──────── EXCERPTED PASSAGE
Ray Tracing News, Volume 2, Number 8

Ray Tracing News

"Light Makes Right"

October 27, 1989

Volume 2, Number 8

Compiled by Eric Haines erich@acm.org . Opinions expressed are mine.

Archive locations: anonymous FTP at ftp://ftp-graphics.stanford.edu/pub/Graphics/RTNews/,
wuarchive.wustl.edu:/graphics/graphics/RTNews, and many others.

You may also want to check out the Ray Tracing News issue guide and the Mother of all Ray Tracing Pages.

I've decided to pass on an article published in the SIGGRAPH '89 "Introduction to Ray Tracing" course notes. It's something of a "best of the Ray Tracing News" compendium of ideas. Since the notes are not easy for everyone to access, and the article probably will not be printed elsewhere, I thought it worthwhile to reprint here.

back to contents

Tracing Tricks, edited by Eric Haines

previous discussion of topic

Over the years I have learnt a variety of tricks to increase the performance and image quality of my ray tracer. It's almost a cliche that today's successful trick is tomorrow's established technique. Photorealistic computer graphics is, after all, concerned with figuring out shortcuts and approximations for rendering various physical phenomena, i.e. tricks.
────────────────
*HOW TO COMPLETE THIS TASK:*
Check each of these statements against the newsletter issue on ray tracing. For each one, answer yes if it agrees with the text or no if it does not, and quote the words that decide it.
1. The course notes are easy for everyone to get hold of.
2. The opinions expressed are those of the person who compiled the issue.
3. The tricks learned over the years serve to improve both the performance and the image quality of a ray tracer.
──────── EXTRACTED DATA
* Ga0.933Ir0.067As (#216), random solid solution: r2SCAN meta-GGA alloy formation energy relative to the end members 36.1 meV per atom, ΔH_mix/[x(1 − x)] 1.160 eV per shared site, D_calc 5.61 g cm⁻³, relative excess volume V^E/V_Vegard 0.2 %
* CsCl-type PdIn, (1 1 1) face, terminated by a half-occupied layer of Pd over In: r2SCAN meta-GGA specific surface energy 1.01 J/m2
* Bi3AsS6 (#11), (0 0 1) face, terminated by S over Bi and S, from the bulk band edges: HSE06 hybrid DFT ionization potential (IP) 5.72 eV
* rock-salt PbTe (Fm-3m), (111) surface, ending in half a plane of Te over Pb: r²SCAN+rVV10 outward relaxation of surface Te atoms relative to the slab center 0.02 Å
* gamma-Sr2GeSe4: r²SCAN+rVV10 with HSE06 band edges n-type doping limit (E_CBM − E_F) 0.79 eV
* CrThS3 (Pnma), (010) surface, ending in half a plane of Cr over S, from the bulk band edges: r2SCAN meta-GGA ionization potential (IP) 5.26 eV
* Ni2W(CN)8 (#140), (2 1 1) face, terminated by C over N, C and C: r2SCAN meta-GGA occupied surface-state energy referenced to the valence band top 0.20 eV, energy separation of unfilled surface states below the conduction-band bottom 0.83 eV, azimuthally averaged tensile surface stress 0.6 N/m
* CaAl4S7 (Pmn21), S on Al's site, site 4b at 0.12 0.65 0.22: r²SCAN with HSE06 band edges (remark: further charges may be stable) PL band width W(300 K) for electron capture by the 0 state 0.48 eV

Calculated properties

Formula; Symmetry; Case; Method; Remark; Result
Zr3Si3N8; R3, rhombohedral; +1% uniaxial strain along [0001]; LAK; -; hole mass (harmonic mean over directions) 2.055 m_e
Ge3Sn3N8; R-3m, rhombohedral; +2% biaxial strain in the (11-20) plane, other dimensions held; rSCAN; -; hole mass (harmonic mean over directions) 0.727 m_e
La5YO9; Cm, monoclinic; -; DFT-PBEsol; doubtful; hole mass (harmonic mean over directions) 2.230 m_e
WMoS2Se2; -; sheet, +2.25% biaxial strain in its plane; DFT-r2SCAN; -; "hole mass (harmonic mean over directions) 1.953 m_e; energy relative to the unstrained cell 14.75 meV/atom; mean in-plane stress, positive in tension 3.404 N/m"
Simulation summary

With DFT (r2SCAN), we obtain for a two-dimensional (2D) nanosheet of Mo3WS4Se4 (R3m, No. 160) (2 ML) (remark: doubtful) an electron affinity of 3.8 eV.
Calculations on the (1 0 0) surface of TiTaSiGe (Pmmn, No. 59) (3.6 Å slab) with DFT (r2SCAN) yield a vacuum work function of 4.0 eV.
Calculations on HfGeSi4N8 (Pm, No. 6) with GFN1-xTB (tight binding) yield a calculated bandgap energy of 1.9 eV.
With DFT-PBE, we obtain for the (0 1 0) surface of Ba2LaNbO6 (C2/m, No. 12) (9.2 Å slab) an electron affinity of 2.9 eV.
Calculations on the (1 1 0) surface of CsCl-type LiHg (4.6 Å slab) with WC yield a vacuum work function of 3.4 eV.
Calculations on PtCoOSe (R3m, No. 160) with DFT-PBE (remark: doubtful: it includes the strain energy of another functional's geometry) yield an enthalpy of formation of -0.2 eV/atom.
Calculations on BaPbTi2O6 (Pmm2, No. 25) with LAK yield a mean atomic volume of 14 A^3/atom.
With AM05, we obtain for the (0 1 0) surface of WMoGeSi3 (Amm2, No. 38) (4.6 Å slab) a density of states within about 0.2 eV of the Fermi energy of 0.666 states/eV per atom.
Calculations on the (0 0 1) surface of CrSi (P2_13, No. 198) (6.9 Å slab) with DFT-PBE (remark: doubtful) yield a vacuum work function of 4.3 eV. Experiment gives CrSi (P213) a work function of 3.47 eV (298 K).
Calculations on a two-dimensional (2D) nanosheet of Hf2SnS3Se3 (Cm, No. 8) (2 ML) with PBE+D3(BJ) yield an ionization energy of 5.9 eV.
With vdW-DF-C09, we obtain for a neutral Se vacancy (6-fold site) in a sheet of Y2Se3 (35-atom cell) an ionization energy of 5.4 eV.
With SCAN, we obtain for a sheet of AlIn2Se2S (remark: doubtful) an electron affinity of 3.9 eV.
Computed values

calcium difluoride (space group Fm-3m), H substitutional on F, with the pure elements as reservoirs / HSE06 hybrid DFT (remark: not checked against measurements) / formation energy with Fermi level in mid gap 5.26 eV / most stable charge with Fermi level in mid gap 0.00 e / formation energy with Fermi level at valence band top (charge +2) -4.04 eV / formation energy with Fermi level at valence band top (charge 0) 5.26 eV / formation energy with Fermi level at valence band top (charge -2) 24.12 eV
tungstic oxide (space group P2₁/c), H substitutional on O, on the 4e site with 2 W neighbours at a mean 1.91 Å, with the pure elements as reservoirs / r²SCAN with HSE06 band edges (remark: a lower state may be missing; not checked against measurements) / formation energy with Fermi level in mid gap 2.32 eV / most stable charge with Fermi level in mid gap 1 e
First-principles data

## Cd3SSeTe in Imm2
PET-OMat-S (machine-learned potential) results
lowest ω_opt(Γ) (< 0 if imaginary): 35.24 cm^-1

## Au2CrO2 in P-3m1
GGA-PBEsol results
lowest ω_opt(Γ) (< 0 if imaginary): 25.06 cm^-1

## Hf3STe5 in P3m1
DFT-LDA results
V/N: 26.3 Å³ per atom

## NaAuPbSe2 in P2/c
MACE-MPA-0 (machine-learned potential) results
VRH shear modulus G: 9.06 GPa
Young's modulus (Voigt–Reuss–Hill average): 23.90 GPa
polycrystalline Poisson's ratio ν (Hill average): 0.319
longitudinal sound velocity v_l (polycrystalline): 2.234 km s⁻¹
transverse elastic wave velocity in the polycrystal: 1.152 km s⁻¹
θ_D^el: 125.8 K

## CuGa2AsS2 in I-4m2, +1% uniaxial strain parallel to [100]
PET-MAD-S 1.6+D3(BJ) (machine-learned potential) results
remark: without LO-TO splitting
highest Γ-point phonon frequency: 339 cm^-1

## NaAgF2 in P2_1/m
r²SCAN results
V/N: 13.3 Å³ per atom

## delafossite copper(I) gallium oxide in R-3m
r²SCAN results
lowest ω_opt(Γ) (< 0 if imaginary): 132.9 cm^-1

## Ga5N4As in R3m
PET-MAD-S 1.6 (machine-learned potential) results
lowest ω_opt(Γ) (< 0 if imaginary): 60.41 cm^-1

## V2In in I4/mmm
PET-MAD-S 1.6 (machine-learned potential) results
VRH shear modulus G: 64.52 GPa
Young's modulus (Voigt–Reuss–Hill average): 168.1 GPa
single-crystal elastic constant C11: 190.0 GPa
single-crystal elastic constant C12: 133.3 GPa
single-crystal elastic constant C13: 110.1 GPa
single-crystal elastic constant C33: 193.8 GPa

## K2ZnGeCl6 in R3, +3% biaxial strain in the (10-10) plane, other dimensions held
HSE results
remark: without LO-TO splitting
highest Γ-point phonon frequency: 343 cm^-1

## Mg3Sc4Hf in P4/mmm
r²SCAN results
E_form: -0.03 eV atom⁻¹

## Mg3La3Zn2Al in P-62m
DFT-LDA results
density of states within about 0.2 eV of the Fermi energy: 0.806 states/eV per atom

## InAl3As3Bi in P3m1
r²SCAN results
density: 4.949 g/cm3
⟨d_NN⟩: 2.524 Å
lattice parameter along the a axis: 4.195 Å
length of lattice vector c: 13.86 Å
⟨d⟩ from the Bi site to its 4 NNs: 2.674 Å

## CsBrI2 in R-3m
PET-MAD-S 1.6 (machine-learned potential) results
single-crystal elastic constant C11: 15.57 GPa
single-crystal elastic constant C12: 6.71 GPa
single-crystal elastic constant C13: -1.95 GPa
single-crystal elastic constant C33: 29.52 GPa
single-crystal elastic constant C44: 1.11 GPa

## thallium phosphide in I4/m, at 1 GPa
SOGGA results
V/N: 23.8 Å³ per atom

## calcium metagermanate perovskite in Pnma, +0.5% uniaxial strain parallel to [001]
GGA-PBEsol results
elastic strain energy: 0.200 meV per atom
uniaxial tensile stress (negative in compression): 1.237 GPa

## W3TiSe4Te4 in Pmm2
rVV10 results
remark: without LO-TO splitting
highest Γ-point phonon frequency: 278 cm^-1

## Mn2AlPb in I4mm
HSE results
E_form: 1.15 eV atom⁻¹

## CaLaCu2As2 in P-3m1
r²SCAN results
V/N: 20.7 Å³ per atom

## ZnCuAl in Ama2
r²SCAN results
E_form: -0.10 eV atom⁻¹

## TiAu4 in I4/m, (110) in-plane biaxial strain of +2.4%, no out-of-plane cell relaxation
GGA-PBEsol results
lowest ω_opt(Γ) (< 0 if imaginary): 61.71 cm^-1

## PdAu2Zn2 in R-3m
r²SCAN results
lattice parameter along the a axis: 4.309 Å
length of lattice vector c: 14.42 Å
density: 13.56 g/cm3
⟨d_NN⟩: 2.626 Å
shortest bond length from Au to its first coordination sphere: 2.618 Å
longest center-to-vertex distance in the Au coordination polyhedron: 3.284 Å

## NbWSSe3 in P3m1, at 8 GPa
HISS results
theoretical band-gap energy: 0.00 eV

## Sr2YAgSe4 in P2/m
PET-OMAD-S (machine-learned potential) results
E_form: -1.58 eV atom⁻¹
────────────────
*FINISHED EXERCISE:*
1. No: "the notes are not easy for everyone to access"
2. Yes: "Compiled by Eric Haines erich@acm.org . Opinions expressed are mine."
3. Yes: "a variety of tricks to increase the performance and image quality of my ray tracer"